_How to complete this task_
Take the data below and copy exactly the lines starting at the one with "Ta -1.439 3.732 7.859" and finishing at the one with "Å. A slab's", both included.

_Collected data entries_
^^^^

Relaxed surfaces of Na2Mg3F8 (C2/m)

Miller indices refer to the conventional cell with roughly a = 11.2 Å, b = 6.2 Å, c = 5.2 Å, beta = 110.1°. A slab's termination, or an adsorbate's site, needn't be the most stable one. Unless it was free, the lattice is the bulk crystal's, which may come from another functional.

A (100) slab (16 F, 6 Mg and 4 Na atoms), relaxed in r2SCAN:
26
Lattice="5.1432 0 0 0 6.0898 0 0 0 24.5335" pbc="T T F"
Na 3.226 0 7.761
F 0.075 0 8.517
F 2.356 1.686 8.658
F 4.971 3.045 8.7
F 2.356 4.404 8.658
Mg 0.702 1.48 9.667
Mg 3.266 3.045 9.72
Mg 0.702 4.61 9.667
F 1.395 0 10.745
F 1.523 3.045 10.721
F 4.221 1.674 10.777
F 4.221 4.416 10.777
Na 3.277 0 11.983
Na 5.128 3.045 12.55
F 1.739 0 13.813
F 4.184 1.371 13.756
F 1.867 3.045 13.789
F 4.184 4.719 13.756
Mg 5.139 0 14.813
Mg 2.56 1.565 14.867
Mg 2.56 4.525 14.867
F 3.434 0 15.834
F 0.906 1.359 15.876
F 0.906 4.731 15.876
F 3.187 3.045 16.017
Na 0.036 3.045 16.772

A (31-1) slab (32 F, 12 Mg and 8 Na atoms), relaxed in r2SCAN:
52
Lattice="6.8122 0 0 0.2593 7.9669 0 0 0 25.9763" pbc="T T F"
F 2.094 0.224 7.422
F 4.946 0.879 7.51
Mg 3.276 1.671 7.881
F 1.777 3.004 7.861
F 4.248 3.385 8.186
Na 6.427 2.336 8.399
Mg 2.746 4.472 8.638
Na 5.705 7.041 8.613
F 1.124 5.689 8.832
F 3.668 6.143 9.002
Mg 2.168 7.454 9.172
F 0.224 0.427 9.586
F 3.06 0.979 9.707
F 6.453 3.53 10.361
F 2.471 4.154 10.518
Mg 0.74 5.08 10.773
F 6.073 6.378 10.871
F 1.842 6.776 11.115
Mg 0.008 0.008 11.494
Na 3.984 5.729 11.488
Na 3.071 2.224 11.553
F 5.216 1.17 11.851
F 0.967 1.619 12.106
Mg 6.277 2.893 12.199
F 4.573 3.819 12.567
F 0.571 4.446 12.61
F 4.038 6.922 13.366
F 6.848 7.548 13.409
Mg 4.885 0.508 13.777
F 3.382 1.781 13.87
F 5.946 2.23 14.126
Na 1.278 1.177 14.423
Mg 4.341 3.392 14.482
Na 0.625 5.638 14.488
F 2.767 4.591 14.861
F 5.348 4.989 15.105
Mg 3.869 6.288 15.203
F 2.138 7.213 15.459
F 4.968 7.838 15.615
F 1.289 2.422 16.269
F 4.126 2.973 16.39
Mg 2.441 3.913 16.805
F 0.941 5.224 16.975
F 3.485 5.678 17.145
Mg 1.863 6.895 17.338
Na 5.716 4.326 17.363
Na 4.735 1.064 17.577
F 0.101 0.016 17.79
F 2.573 0.397 18.115
Mg 1.074 1.73 18.095
F 6.216 2.522 18.466
F 2.256 3.177 18.554
Relaxed structures: CdO

In CdO, every Cd atom was replaced by Zn or Hg. Each began in the structure of CdO, and the atoms and the lattice relaxed within its symmetry.

CdO (R3m), relaxed in vdW-DF2 (SIESTA):
{"group": "R3m", "cell": {"a": 3.732, "c": 27.02}, "sites": [["Cd", "3a", 0, 0, 0.0001], ["Cd", "3a", 0, 0, 0.222], ["Cd", "3a", 0, 0, 0.4443], ["O", "3a", 0, 0, 0.0844], ["O", "3a", 0, 0, 0.3067], ["O", "3a", 0, 0, 0.5286]]}

ZnO (R3m), relaxed in vdW-DF2 (SIESTA):
{"group": "R3m", "cell": {"a": 3.337, "c": 24.335}, "sites": [["O", "3a", 0, 0, 0.0842], ["O", "3a", 0, 0, 0.3063], ["O", "3a", 0, 0, 0.5285], ["Zn", "3a", 0, 0, 0.0003], ["Zn", "3a", 0, 0, 0.2223], ["Zn", "3a", 0, 0, 0.4446]]}

HgO (R3m), relaxed in PBEsol (Quantum ESPRESSO) (doubtful: two programs disagree under PBEsol):
{"group": "R3m", "cell": {"a": 3.777, "c": 25.199}, "sites": [["Hg", "3a", 0, 0, 0.0055], ["Hg", "3a", 0, 0, 0.5609], ["Hg", "3a", 0, 0, 0.7828], ["O", "3a", 0, 0, 0.4666], ["O", "3a", 0, 0, 0.6871], ["O", "3a", 0, 0, 0.9108]]}

HgO (R3m), relaxed in vdW-DF2 (SIESTA) (doubtful: it relaxed to a cell whose proportions differ from the given one's by over 8%):
{"group": "R3m", "cell": {"a": 3.828, "c": 28.248}, "sites": [["Hg", "3a", 0, 0, 0.5547], ["Hg", "3a", 0, 0, 0.7771], ["Hg", "3a", 0, 0, 0.9992], ["O", "3a", 0, 0, 0.4721], ["O", "3a", 0, 0, 0.6942], ["O", "3a", 0, 0, 0.9165]]}

HgO (R3m), held on the lattice of CdO, relaxed in vdW-DF2 (SIESTA):
{"group": "R3m", "cell": {"a": 3.732, "c": 27.018}, "sites": [["Hg", "3a", 0, 0, 0.222], ["Hg", "3a", 0, 0, 0.4443], ["Hg", "3a", 0, 0, 0], ["O", "3a", 0, 0, 0.0844], ["O", "3a", 0, 0, 0.3068], ["O", "3a", 0, 0, 0.5287]]}

Relaxed structures: Sb2S3

The amount of Pb in strained Sb2S3 was varied, by putting it in place of one Sb atom in cells of 35, 20 and 10 atoms. In each cell the atoms and the lattice normal to the strained plane relaxed.

Sb2S3 (R-3m), under -0.5% of biaxial strain in the (0001) plane, relaxed in PBE+D3(BJ):
{"group": "R-3m", "cell": {"a": 3.863, "c": 27.328}, "sites": [["S", "3a", 0, 0, 0], ["S", "6c", 0, 0, 0.2143], ["Sb", "6c", 0, 0, 0.3993]]}

Pb substituting for Sb in Sb2S3 (R-3m), under -0.5% of biaxial strain in the (0001) plane, 7.14% Pb, relaxed in PBE+D3(BJ):
{"group": "R3", "cell": {"a": 10.221, "c": 27.355}, "sites": [["Pb", "3a", 0, 0, 0.4035], ["S", "3a", 0, 0, 0.2147], ["S", "3a", 0, 0, 0.7838], ["S", "3a", 0, 0, 0.9971], ["S", "9b", 0.0429, 0.2344, 0.6672], ["S", "9b", 0.0505, 0.2646, 0.4547], ["S", "9b", 0.0554, 0.2378, 0.8813], ["S", "9b", 0.1407, 0.7085, 0.7862], ["S", "9b", 0.1435, 0.7167, 0.9975], ["S", "9b", 0.1445, 0.7132, 0.213], ["Sb", "3a", 0, 0, 0.5981], ["Sb", "9b", 0.0404, 0.2344, 0.0675], ["Sb", "9b", 0.0471, 0.237, 0.2677], ["Sb", "9b", 0.1432, 0.7134, 0.6008], ["Sb", "9b", 0.1476, 0.7192, 0.3985]]}

Pb substituting for Sb in Sb2S3 (R-3m), under -0.5% of biaxial strain in the (0001) plane, 12.5% Pb, relaxed in PBE+D3(BJ):
{"group": "R3m", "cell": {"a": 7.726, "c": 27.163}, "sites": [["Pb", "3a", 0, 0, 0.3991], ["S", "3a", 0, 0, 0.0009], ["S", "3a", 0, 0, 0.2142], ["S", "3a", 0, 0, 0.7879], ["S", "9b", 0.0209, 0.5104, 0.7885], ["S", "9b", 0.1683, 0.3366, 0.5455], ["S", "9b", 0.1699, 0.3398, 0.3302], ["Sb", "3a", 0, 0, 0.5994], ["Sb", "9b", 0.0005, 0.5003, 0.6002], ["Sb", "9b", 0.1691, 0.3382, 0.7349]]}

Pb substituting for Sb in Sb2S3 (R-3m), under -0.5% of biaxial strain in the (0001) plane, 25% Pb, relaxed in PBE+D3(BJ):
10
Lattice="3.8632 0 0 1.9316 3.3456 0 -1.9316 1.1152 17.9383" pbc="T T T"
S 1.932 3.346 0.159
Sb 1.932 1.115 1.815
S 3.863 2.23 3.309
S 1.932 3.346 5.731
Sb 1.932 1.115 7.178
S 0 2.23 8.976
Sb 1.932 3.346 10.794
S 1.932 1.115 12.224
S 0 2.23 14.507
Pb 1.932 3.346 16.03
Relaxed structures: P42/mnm TaO2(100) on P63/mmc Ti3Al(0001)

2 cells of TaO2(100) on 1 of Ti3Al(0001), with [001] along [11-20]; the film is strained by +0.6% and +0.5% in the plane and −0.7% along its normal. The learned potential PET-MAD placed the film on the substrate, for up to three pairs of terminations. DFT then relaxed up to 6 Å on each side of the interface, with the rest of the substrate held and the rest of the film rigid, and the same atoms of each slab alone.

The interface (5 Al, 20 O, 10 Ta and 15 Ti atoms), relaxed in r2SCAN+rVV10:
50
Lattice="5.7405 0 0 -2.8702 4.9714 0 0 0 35.84" pbc="T T F"
Al -0.004 3.312 6.671
Ti 1.517 0.874 6.778
Ti 4.214 0.877 6.771
Ti 2.867 3.208 6.775
Ti 0.002 1.684 9.001
Ti -1.413 4.133 9.002
Ti 1.416 4.131 8.999
Al 2.871 1.658 9.057
Ti 1.465 0.846 11.342
Ti 4.276 0.846 11.342
Al 0 3.314 11.342
Ti 2.87 3.28 11.342
Ti -1.374 4.182 13.615
Ti 1.372 4.186 13.617
Ti -0.004 1.652 13.679
Al 2.868 1.68 13.676
Al 0.006 3.267 15.824
Ti 2.866 3.476 15.796
Ti 1.484 0.902 16.053
Ti 4.25 0.91 16.05
O -0.005 0.151 17.234
O 2.864 0.317 17.387
Ta -1.409 3.85 18.177
Ta 1.395 3.905 18.208
O -0.001 2.891 19.343
O 2.858 2.882 19.29
O 1.389 0.372 19.561
O 4.325 0.432 19.639
Ta 2.786 1.422 20.632
Ta 0.059 1.419 20.668
O 4.261 2.472 21.718
O 1.477 2.478 21.782
O 5.709 0.042 22.116
O -0.006 4.966 22.055
Ta -1.458 3.898 23.108
Ta 1.412 3.898 23.108
O -0.021 2.832 24.18
O 2.849 2.832 24.18
O 1.412 0.302 24.564
O 4.282 0.302 24.564
Ta -0.026 1.434 25.558
Ta 2.845 1.434 25.558
O -1.46 2.556 26.632
O 1.41 2.556 26.632
O -0.021 0.198 27.185
O 2.849 0.198 27.185
Ta -1.46 3.932 27.944
Ta 1.41 3.932 27.944
O -0.024 3.546 29.191
O 2.846 3.546 29.191

The strained slab of P42/mnm TaO2(100) alone (20 O and 10 Ta atoms), relaxed in r2SCAN+rVV10:
30
Lattice="5.7405 0 0 -2.8702 4.9714 0 0 0 25.6" pbc="T T F"
O 2.744 4.027 6.867
O 0.121 4.109 6.9
Ta -1.439 3.732 7.859
Ta 1.435 3.487 8.302
O -0.189 2.365 8.65
O 3.075 2.408 8.738
O 1.435 0.077 9.206
O 1.419 4.955 9.427
Ta 0.121 1.271 10.358
Ta 2.724 1.263 10.37
O 4.313 2.347 11.339
O 1.418 2.371 11.518
O 2.89 4.827 11.746
O -0.011 4.85 11.779
Ta -1.436 3.762 12.832
Ta 1.435 3.762 12.832
O 0.002 2.696 13.904
O 2.872 2.696 13.904
O 1.435 0.166 14.288
O 4.305 0.166 14.288
Ta -0.003 1.298 15.282
Ta 2.867 1.298 15.282
O 1.433 2.42 16.356
O 4.303 2.42 16.356
O 0.002 0.062 16.908
O 2.872 0.062 16.908
Ta -1.437 3.796 17.668
Ta 1.433 3.796 17.668
O -0.001 3.41 18.914
O 2.869 3.41 18.914

Relaxed surfaces of CsTe4Zr22Si16 (Cmmm)

Miller indices refer to the conventional cell with roughly a = 7.5 Å, b = 7.5 Å, c = 31.8 Å. A slab's termination, or an adsorbate's site, needn't be the most stable one. Unless it was free, the lattice is the bulk crystal's, which may come from another functional.

A (001) slab (2 Cs, 32 Si, 8 Te and 44 Zr atoms), relaxed in r2SCAN:
86
Lattice="7.4989 0 0 0 7.5376 0 0 0 48.4826" pbc="T T F"
Cs 0 0 8.463
Te 1.874 1.883 11.138
Te 5.625 1.883 11.138
Te 1.874 5.655 11.138
Te 5.625 5.655 11.138
Zr 0 0 12.417
Zr 3.749 0 12.37
Zr 0 3.769 12.368
Zr 3.749 3.769 12.37
Zr 1.876 1.885 14.316
Zr 5.623 1.885 14.316
Zr 1.876 5.653 14.316
Zr 5.623 5.653 14.316
Si 3.749 0 15.042
Si 0 3.769 15.041
Si 3.749 3.769 15.039
Si 0 0 15.056
Si 0 1.887 16.564
Si 3.749 1.885 16.56
Si 0 5.651 16.564
Si 3.749 5.653 16.56
Zr 1.876 0 17.232
Zr 5.623 0 17.232
Zr 1.876 3.769 17.231
Zr 5.623 3.769 17.231
Zr 0 1.885 19.31
Zr 3.749 1.884 19.309
Zr 0 5.653 19.31
Zr 3.749 5.653 19.309
Si 1.875 0 19.999
Si 5.624 0 19.999
Si 1.875 3.769 19.998
Si 5.624 3.769 19.998
Si 1.875 1.884 21.538
Si 5.624 1.884 21.538
Si 1.875 5.653 21.538
Si 5.624 5.653 21.538
Zr 0 0 22.264
Zr 3.749 0 22.263
Zr 0 3.769 22.263
Zr 3.749 3.769 22.264
Zr 1.875 1.884 24.241
Zr 5.624 1.884 24.241
Zr 1.875 5.653 24.241
Zr 5.624 5.653 24.241
Zr 0 0 26.219
Zr 3.749 0 26.22
Zr 0 3.769 26.22
Zr 3.749 3.769 26.219
Si 1.875 1.884 26.945
Si 5.624 1.884 26.945
Si 1.875 5.653 26.945
Si 5.624 5.653 26.945
Si 1.874 0 28.484
Si 5.625 0 28.484
Si 1.875 3.769 28.484
Si 5.624 3.769 28.484
Zr 0 1.884 29.173
Zr 3.749 1.884 29.173
Zr 0 5.653 29.173
Zr 3.749 5.654 29.173
Zr 1.874 0 31.252
Zr 5.625 0 31.252
Zr 1.874 3.769 31.251
Zr 5.625 3.769 31.251
Si 0 1.884 31.922
Si 3.749 1.882 31.918
Si 0 5.654 31.922
Si 3.749 5.655 31.918
Si 0 0 33.444
Si 3.749 0 33.442
Si 0 3.769 33.44
Si 3.749 3.769 33.427
Zr 1.873 1.884 34.167
Zr 5.626 1.884 34.167
Zr 1.873 5.653 34.167
Zr 5.626 5.653 34.167
Zr 0 0 36.113
Zr 3.749 0 36.115
Zr 0 3.769 36.113
Zr 3.749 3.769 36.066
Te 1.876 1.886 37.344
Te 5.623 1.886 37.344
Te 1.876 5.652 37.344
Te 5.623 5.652 37.344
Cs 3.749 3.769 40.02

A (001) slab (1 Cs, 16 Si, 4 Te and 22 Zr atoms), relaxed in r2SCAN with the first 30 atoms held:
43
Lattice="5.3162 0 0 0.0274 5.3162 0 0 0 45.5409" pbc="T T F"
Zr 2.658 0 14.313
Zr 0.014 2.658 14.313
Si 0 0 15.047
Si 2.672 2.658 15.042
Si 1.336 1.329 16.561
Si 4.007 3.987 16.561
Zr 3.994 1.329 17.23
Zr 1.35 3.987 17.23
Zr 1.336 1.329 19.308
Zr 4.007 3.987 19.308
Si 3.994 1.329 19.998
Si 1.349 3.988 19.998
Si 2.658 0 21.537
Si 0.014 2.658 21.537
Zr 0 0 22.262
Zr 2.672 2.658 22.261
Zr 2.658 0 24.241
Zr 0.014 2.658 24.241
Zr 0 0 26.221
Zr 2.672 2.658 26.222
Si 2.658 0 26.945
Si 0.014 2.658 26.945
Si 3.994 1.329 28.485
Si 1.349 3.988 28.485
Zr 1.336 1.329 29.175
Zr 4.007 3.987 29.175
Zr 3.994 1.329 31.252
Zr 1.35 3.987 31.252
Si 1.336 1.329 31.922
Si 4.007 3.987 31.922
Cs 0 0 8.288
Te 2.658 0 11.12
Te 0.014 2.658 11.12
Zr 0 0 12.402
Zr 2.672 2.658 12.363
Si 0 0 33.441
Si 2.672 2.658 33.442
Zr 2.658 0 34.162
Zr 0.014 2.658 34.162
Zr 0 0 36.115
Zr 2.672 2.658 36.115
Te 2.658 0 37.308
Te 0.014 2.658 37.308
Relaxed surfaces of Sc4SSe3Cl4 (P2/c)

Miller indices refer to the conventional cell with roughly a = 12.9 Å, b = 7.5 Å, c = 6.5 Å, beta = 109.6°. A slab's termination, or an adsorbate's site, needn't be the most stable one. Unless it was free, the lattice is the bulk crystal's, which may come from another functional.

A (010) slab (16 Cl, 4 S, 16 Sc and 12 Se atoms), relaxed in r2SCAN+D4:
48
Lattice="6.468 0 0 -2.1228 12.1919 0 0 0 27.8444" pbc="T T F"
Cl 1.617 0 7.449
Cl 5.898 2.997 7.464
Cl 3.79 6.096 7.453
Cl 1.681 9.195 7.464
Sc 0.483 1.466 9.14
Sc 4.847 4.555 9.121
Sc 2.732 7.637 9.121
Sc 0.628 10.726 9.14
Se 2.669 3.021 9.318
Se 0.556 6.096 9.321
Se -1.557 9.171 9.318
S 4.851 0 9.452
S 1.617 0 10.936
Se 5.903 3.021 11.069
Se 3.79 6.096 11.066
Se 1.677 9.171 11.069
Sc 3.717 1.466 11.249
Sc 3.862 10.726 11.249
Sc 1.613 4.555 11.268
Sc -0.502 7.637 11.268
Cl 4.851 0 12.938
Cl 2.664 2.997 12.924
Cl 0.556 6.096 12.935
Cl -1.553 9.195 12.924
Cl 1.617 0 14.907
Cl 5.898 2.997 14.921
Cl 3.79 6.096 14.909
Cl 1.681 9.195 14.921
Sc 0.483 1.466 16.596
Sc 4.847 4.555 16.577
Sc 2.732 7.637 16.577
Sc 0.628 10.726 16.596
Se 2.669 3.021 16.775
Se 0.556 6.096 16.778
Se -1.557 9.171 16.775
S 4.851 0 16.908
S 1.617 0 18.393
Se 5.903 3.021 18.526
Se 3.79 6.096 18.523
Se 1.677 9.171 18.526
Sc 3.717 1.466 18.704
Sc 1.613 4.555 18.723
Sc -0.502 7.637 18.723
Sc 3.862 10.726 18.704
Cl 4.851 0 20.395
Cl 2.664 2.997 20.381
Cl 0.556 6.096 20.392
Cl -1.553 9.195 20.381

Relaxed structures: LaSi2TaO8

In LaSi2TaO8, every Si atom was replaced by Ti or Ge. Each began in the structure of LaSi2TaO8, and the atoms and the lattice relaxed within its symmetry.

LaTi2TaO8 (I-4m2), held on the lattice of LaSi2TaO8, relaxed in PBEsol (VASP):
{"group": "I-4m2", "cell": {"a": 6.864, "c": 5.988}, "sites": [["La", "2c", 0, 0.5, 0.25], ["O", "8i", 0, 0.1766, 0.2876], ["O", "8i", 0, 0.2856, 0.9145], ["Ta", "2a", 0, 0, 0], ["Ti", "2b", 0, 0, 0.5], ["Ti", "2d", 0, 0.5, 0.75]]}

Relaxed structures from a DFT study of Zn on Si's site in Si2N2O (Cmc21)

They can include metastable forms and reference structures, such as a clean host or a free molecule. Learned potentials proposed many of the starting structures, and made any amorphous part.

A periodic cell (N64O32Si63Zn, charge -2), relaxed in HSEsol:
160
Lattice="-4.4282 -8.2274 -9.672 4.4282 8.2274 -9.672 13.2845 2.7425 0" pbc="T T T"
N 1.92 -0.681 -17.67
N 6.386 2.072 -17.673
N 11.341 2.066 -17.682
O 8.872 1.13 -17.195
O 13.278 3.888 -17.143
Si 1.56 0.823 -16.905
Si 7.309 0.825 -16.93
Si 10.439 0.812 -16.93
Si 11.704 3.565 -16.9
N 10.82 0.646 -15.284
N 1.987 0.683 -15.255
N 6.963 0.696 -15.256
N 6.359 3.445 -15.256
N 11.303 3.415 -15.256
N 2.473 -2.06 -15.249
N 2.507 3.411 -15.248
O 4.483 1.588 -14.851
O 8.834 4.362 -14.932
O 8.857 -1.163 -14.77
O 0.007 -1.1 -14.842
Si 1.55 -0.803 -14.498
Si 7.302 -0.818 -14.506
Si 10.425 -0.832 -14.504
Si 2.933 1.909 -14.508
Si 6.025 1.93 -14.52
Si 11.715 1.912 -14.484
Si 7.313 4.68 -14.533
Si 10.383 4.677 -14.504
N 11.402 1.906 -12.875
N 10.555 4.896 -12.885
N 2.474 -3.416 -12.835
N 6.367 -3.42 -12.844
N 10.733 -0.753 -12.824
N 1.955 -0.668 -12.843
N 6.914 -0.671 -12.843
N 2.748 2.038 -12.819
N 6.377 2.078 -12.846
N 7.001 4.82 -12.848
N 15.253 7.524 -12.831
O 13.511 4.175 -12.561
O -0.015 -4.362 -12.331
O 4.43 -1.609 -12.339
O 8.865 1.121 -12.312
O 4.497 4.003 -12.299
O 8.808 6.841 -12.224
Si -1.586 -4.683 -12.086
Si 1.556 -4.657 -12.088
Si 2.856 -1.904 -12.094
Si 5.996 -1.914 -12.096
Si 7.305 0.833 -12.09
Si 10.458 0.811 -12.096
Si 1.62 0.894 -12.135
Si 2.946 3.57 -12.089
Si 6.05 3.596 -12.092
Zn 11.788 3.635 -12.076
Si 7.291 6.341 -12.076
Si 10.359 6.327 -12.09
N -1.945 -4.825 -10.414
N 1.932 -4.801 -10.42
N 6.897 -4.81 -10.432
N 2.499 -2.056 -10.425
N 6.367 -2.065 -10.43
N 1.955 0.677 -10.439
N 6.913 0.675 -10.428
N 10.8 0.666 -10.405
N 2.518 3.42 -10.429
N 6.403 3.415 -10.423
N 6.874 6.15 -10.42
N 10.773 6.182 -10.41
N 11.362 8.918 -10.417
N 15.228 8.899 -10.427
N 11.414 3.441 -10.204
O 0.006 -6.634 -9.895
O 4.421 -3.887 -9.912
O 0.008 -1.212 -9.875
O 8.855 -1.161 -9.906
O 4.44 1.607 -9.893
O 8.861 4.378 -9.895
O 4.414 7.1 -9.919
O 13.287 7.087 -9.902
Si -1.566 -6.322 -9.664
Si 1.575 -6.31 -9.667
Si 2.854 -3.557 -9.675
Si 5.99 -3.567 -9.674
Si 1.553 -0.816 -9.688
Si 7.292 -0.826 -9.678
Si 10.425 -0.824 -9.668
Si 2.862 1.907 -9.677
Si 6.009 1.92 -9.671
Si 7.305 4.666 -9.662
Si 10.451 4.653 -9.651
Si 5.981 7.397 -9.663
Si 11.71 7.392 -9.675
Si 14.858 7.387 -9.683
Si 16.132 10.147 -9.671
Si 11.725 1.926 -9.642
N -1.944 -6.177 -8.001
N 2.473 -3.41 -8.01
N 6.376 -3.42 -8.019
N 1.94 -0.664 -8.014
N 6.905 -0.67 -8.02
N 10.782 -0.706 -7.99
N 2.482 2.062 -8.009
N 6.386 2.068 -8.003
N 6.915 4.813 -7.994
N 15.241 7.539 -8.02
N 11.339 7.554 -7.999
N 11.382 2.01 -7.938
N 10.748 4.819 -7.949
O -0.004 -4.357 -7.505
O 4.423 -1.599 -7.521
O 8.862 1.126 -7.489
O 4.433 3.871 -7.492
O 13.271 3.903 -7.47
O 8.838 6.672 -7.472
Si 1.565 -4.654 -7.253
Si 2.855 -1.903 -7.263
Si 5.993 -1.917 -7.267
Si 1.55 0.83 -7.257
Si 2.863 3.56 -7.253
Si 11.696 3.561 -7.265
Si -1.57 -4.675 -7.248
Si 7.295 0.818 -7.25
Si 10.429 0.801 -7.232
Si 6.003 3.567 -7.249
Si 7.278 6.319 -7.238
Si 10.404 6.324 -7.238
N 6.376 -2.055 -5.624
N 2.473 -2.046 -5.597
N 1.934 0.677 -5.588
N 6.924 0.674 -5.584
N 10.778 0.659 -5.559
N 2.49 3.406 -5.587
N 6.369 3.418 -5.581
N 11.329 3.423 -5.581
N 10.777 6.187 -5.567
O 8.856 -1.152 -5.06
O -0.02 -1.142 -5.101
O 4.435 1.591 -5.076
O 8.846 4.351 -5.066
Si 10.422 -0.853 -4.816
Si 1.543 -0.824 -4.841
Si 7.281 -0.846 -4.824
Si 2.865 1.905 -4.834
Si 6.004 1.909 -4.831
Si 11.7 1.915 -4.844
Si 7.278 4.669 -4.829
Si 10.416 4.668 -4.839
N 1.88 -0.697 -3.168
N 6.896 -0.661 -3.167
N 2.501 2.028 -3.164
N 6.38 2.073 -3.166
N 11.348 2.057 -3.169
O 8.868 1.128 -2.666
O 13.276 3.902 -2.645
Si 1.556 0.813 -2.415
Si 7.294 0.821 -2.418
Si 10.434 0.805 -2.422
Si 11.71 3.565 -2.422
N 1.942 0.666 -0.749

^^^^

_The completed task_
Ta -1.439 3.732 7.859
Ta 1.435 3.487 8.302
O -0.189 2.365 8.65
O 3.075 2.408 8.738
O 1.435 0.077 9.206
O 1.419 4.955 9.427
Ta 0.121 1.271 10.358
Ta 2.724 1.263 10.37
O 4.313 2.347 11.339
O 1.418 2.371 11.518
O 2.89 4.827 11.746
O -0.011 4.85 11.779
Ta -1.436 3.762 12.832
Ta 1.435 3.762 12.832
O 0.002 2.696 13.904
O 2.872 2.696 13.904
O 1.435 0.166 14.288
O 4.305 0.166 14.288
Ta -0.003 1.298 15.282
Ta 2.867 1.298 15.282
O 1.433 2.42 16.356
O 4.303 2.42 16.356
O 0.002 0.062 16.908
O 2.872 0.062 16.908
Ta -1.437 3.796 17.668
Ta 1.433 3.796 17.668
O -0.001 3.41 18.914
O 2.869 3.41 18.914

Relaxed surfaces of CsTe4Zr22Si16 (Cmmm)

Miller indices refer to the conventional cell with roughly a = 7.5 Å, b = 7.5 Å, c = 31.8 Å. A slab's termination, or an adsorbate's site, needn't be the most stable one. Unless it was free, the lattice is the bulk crystal's, which may come from another functional.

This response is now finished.